◆ WHAT THE TASK ASKS ◆
Which VIMS professors does the excerpt on derelict crab pots and lobster traps name as co-authors of the study? List all of them by full name.

◆ EXCERPT ◆
Extending their methodology to estimate the economic benefits of removing derelict crab pots and lobster traps on a global basis, the researchers showed that removal of even 10 per cent of derelict pots and traps from major crustacean fisheries - the percentage of the Bay's derelict pots they estimate were removed by the VIMS program - could increase landings by 293,929 metric tons, at a value of $831 million annually.

The study, co-authored by VIMS professors Andrew Scheld, Donna Bilkovic, and Kirk Havens, appeared in Scientific Reports. The research was supported by NOAA' s Marine Debris Program.

Scheld, an assistant professor at VIMS, says "it's well known that derelict fishing gear can harm the environment and increase crab mortality, but the economic impacts of this 'ghost fishing' have rarely been quantified. Our study shows that VIMS' collaborative efforts to remove ghost crab pots from the lower Bay led to an additional 13,504 metric tons in harvest valued at $21.3 million - a 27 per cent increase above that which would have occurred had the pots stayed in place."

◆ INFORMATION GIVEN ◆

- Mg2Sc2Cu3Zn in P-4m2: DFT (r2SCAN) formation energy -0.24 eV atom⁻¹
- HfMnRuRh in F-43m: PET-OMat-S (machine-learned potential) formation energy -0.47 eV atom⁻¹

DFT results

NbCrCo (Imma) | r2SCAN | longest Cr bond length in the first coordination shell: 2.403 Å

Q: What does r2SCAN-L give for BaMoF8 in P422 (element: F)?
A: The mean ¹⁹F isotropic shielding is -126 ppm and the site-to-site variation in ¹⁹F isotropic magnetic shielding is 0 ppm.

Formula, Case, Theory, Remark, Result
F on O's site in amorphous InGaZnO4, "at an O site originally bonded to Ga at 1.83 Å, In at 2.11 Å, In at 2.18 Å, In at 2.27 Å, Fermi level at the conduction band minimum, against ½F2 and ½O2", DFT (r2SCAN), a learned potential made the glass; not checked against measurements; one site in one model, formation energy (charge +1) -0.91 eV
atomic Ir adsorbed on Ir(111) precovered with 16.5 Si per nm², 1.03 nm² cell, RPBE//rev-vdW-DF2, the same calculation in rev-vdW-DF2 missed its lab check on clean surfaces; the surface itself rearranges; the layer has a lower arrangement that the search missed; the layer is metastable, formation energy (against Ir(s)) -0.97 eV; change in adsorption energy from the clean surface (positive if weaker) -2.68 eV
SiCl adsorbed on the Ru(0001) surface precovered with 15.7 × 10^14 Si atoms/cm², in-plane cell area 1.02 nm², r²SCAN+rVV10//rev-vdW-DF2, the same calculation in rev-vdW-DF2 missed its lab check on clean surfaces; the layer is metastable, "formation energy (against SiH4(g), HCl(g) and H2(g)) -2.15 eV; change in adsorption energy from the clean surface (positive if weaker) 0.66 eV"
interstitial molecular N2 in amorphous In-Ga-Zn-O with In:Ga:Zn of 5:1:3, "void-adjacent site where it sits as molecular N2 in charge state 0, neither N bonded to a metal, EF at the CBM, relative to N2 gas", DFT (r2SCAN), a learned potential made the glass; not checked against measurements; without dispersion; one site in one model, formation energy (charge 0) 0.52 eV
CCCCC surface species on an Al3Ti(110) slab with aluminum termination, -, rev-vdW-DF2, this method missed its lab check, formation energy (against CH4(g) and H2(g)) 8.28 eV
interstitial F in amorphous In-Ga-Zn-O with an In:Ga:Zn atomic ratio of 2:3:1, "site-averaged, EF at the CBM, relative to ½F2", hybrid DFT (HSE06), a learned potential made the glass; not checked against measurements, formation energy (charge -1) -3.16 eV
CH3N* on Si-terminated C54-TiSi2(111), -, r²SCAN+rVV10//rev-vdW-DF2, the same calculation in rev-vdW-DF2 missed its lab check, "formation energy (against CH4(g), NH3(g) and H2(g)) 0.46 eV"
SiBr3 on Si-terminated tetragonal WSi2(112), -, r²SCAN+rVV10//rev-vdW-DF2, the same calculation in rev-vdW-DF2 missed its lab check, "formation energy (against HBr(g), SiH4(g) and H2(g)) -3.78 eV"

==

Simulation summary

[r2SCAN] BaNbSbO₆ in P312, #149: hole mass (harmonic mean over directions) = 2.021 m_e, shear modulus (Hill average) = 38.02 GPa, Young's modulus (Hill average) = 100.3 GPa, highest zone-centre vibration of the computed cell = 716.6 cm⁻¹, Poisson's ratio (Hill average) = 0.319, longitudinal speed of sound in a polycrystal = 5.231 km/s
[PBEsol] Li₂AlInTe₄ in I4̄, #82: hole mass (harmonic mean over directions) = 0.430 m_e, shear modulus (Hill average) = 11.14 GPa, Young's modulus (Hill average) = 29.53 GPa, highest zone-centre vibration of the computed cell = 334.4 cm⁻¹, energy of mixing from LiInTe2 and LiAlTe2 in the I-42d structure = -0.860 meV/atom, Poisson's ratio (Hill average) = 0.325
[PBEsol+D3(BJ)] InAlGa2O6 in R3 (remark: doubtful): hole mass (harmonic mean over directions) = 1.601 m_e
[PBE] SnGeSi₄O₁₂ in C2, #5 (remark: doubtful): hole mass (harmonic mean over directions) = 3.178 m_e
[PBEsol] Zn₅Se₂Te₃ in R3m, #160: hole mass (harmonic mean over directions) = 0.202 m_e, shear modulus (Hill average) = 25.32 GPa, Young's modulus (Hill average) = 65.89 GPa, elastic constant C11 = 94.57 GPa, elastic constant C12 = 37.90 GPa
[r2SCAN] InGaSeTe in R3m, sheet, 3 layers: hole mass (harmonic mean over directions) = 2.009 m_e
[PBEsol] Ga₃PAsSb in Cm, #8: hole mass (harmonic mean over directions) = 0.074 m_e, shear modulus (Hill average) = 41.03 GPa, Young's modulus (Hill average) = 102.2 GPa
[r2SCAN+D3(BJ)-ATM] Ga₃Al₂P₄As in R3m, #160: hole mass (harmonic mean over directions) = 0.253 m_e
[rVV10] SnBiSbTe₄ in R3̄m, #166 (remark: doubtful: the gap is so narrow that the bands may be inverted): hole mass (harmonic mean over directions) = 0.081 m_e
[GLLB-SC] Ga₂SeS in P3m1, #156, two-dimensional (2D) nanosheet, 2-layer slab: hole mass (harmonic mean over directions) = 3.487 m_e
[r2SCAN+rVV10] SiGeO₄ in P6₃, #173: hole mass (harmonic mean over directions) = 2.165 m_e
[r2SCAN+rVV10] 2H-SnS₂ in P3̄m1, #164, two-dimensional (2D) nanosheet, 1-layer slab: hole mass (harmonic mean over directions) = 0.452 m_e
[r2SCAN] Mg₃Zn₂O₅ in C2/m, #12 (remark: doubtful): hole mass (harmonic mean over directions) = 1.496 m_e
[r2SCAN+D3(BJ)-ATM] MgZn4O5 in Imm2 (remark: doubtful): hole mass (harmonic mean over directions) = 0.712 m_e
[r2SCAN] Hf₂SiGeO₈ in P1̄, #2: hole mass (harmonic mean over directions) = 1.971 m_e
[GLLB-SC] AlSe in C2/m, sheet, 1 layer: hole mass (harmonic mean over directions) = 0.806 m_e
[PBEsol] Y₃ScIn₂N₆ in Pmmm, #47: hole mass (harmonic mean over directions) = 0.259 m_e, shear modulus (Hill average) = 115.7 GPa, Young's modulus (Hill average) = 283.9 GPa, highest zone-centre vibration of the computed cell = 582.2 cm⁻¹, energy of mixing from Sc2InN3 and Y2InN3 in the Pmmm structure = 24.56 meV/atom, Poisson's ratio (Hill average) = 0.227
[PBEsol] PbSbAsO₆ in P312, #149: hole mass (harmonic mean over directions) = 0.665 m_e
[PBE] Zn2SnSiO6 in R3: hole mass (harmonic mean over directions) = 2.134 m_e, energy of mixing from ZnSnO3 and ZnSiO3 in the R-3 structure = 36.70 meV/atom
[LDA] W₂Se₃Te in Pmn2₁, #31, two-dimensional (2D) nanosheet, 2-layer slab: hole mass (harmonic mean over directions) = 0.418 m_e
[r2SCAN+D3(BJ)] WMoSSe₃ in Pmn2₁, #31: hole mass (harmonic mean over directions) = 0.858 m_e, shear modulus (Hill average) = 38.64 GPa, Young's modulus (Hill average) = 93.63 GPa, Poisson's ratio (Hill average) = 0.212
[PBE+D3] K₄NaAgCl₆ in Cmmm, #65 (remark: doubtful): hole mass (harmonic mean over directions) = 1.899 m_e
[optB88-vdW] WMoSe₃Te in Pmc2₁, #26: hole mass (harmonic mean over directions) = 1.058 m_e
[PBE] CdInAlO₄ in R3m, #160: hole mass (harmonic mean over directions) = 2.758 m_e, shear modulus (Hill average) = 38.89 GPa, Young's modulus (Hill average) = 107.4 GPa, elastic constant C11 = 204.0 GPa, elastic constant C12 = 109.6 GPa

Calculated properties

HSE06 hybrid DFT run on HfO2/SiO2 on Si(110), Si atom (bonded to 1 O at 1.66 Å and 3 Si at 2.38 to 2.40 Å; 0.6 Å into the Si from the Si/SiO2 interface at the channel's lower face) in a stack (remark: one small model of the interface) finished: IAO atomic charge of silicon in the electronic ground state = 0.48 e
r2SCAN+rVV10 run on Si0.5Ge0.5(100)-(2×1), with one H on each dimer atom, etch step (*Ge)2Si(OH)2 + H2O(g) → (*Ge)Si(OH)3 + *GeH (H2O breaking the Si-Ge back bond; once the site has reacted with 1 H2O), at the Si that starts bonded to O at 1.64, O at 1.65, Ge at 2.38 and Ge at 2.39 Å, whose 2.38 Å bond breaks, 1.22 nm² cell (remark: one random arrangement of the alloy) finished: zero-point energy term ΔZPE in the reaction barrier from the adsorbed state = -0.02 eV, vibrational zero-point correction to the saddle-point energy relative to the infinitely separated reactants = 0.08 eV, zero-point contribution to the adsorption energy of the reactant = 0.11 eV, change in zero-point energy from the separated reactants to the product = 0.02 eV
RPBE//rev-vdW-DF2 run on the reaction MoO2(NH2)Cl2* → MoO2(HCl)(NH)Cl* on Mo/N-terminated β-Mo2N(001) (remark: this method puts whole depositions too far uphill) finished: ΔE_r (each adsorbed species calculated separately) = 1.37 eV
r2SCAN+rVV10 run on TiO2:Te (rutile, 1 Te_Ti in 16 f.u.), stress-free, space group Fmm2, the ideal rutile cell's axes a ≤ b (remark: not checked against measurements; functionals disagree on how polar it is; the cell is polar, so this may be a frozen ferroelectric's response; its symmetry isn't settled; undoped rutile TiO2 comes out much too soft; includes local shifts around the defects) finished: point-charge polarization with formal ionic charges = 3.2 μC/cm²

◆ EXERCISE RESPONSE ◆
Andrew Scheld, Donna Bilkovic, and Kirk Havens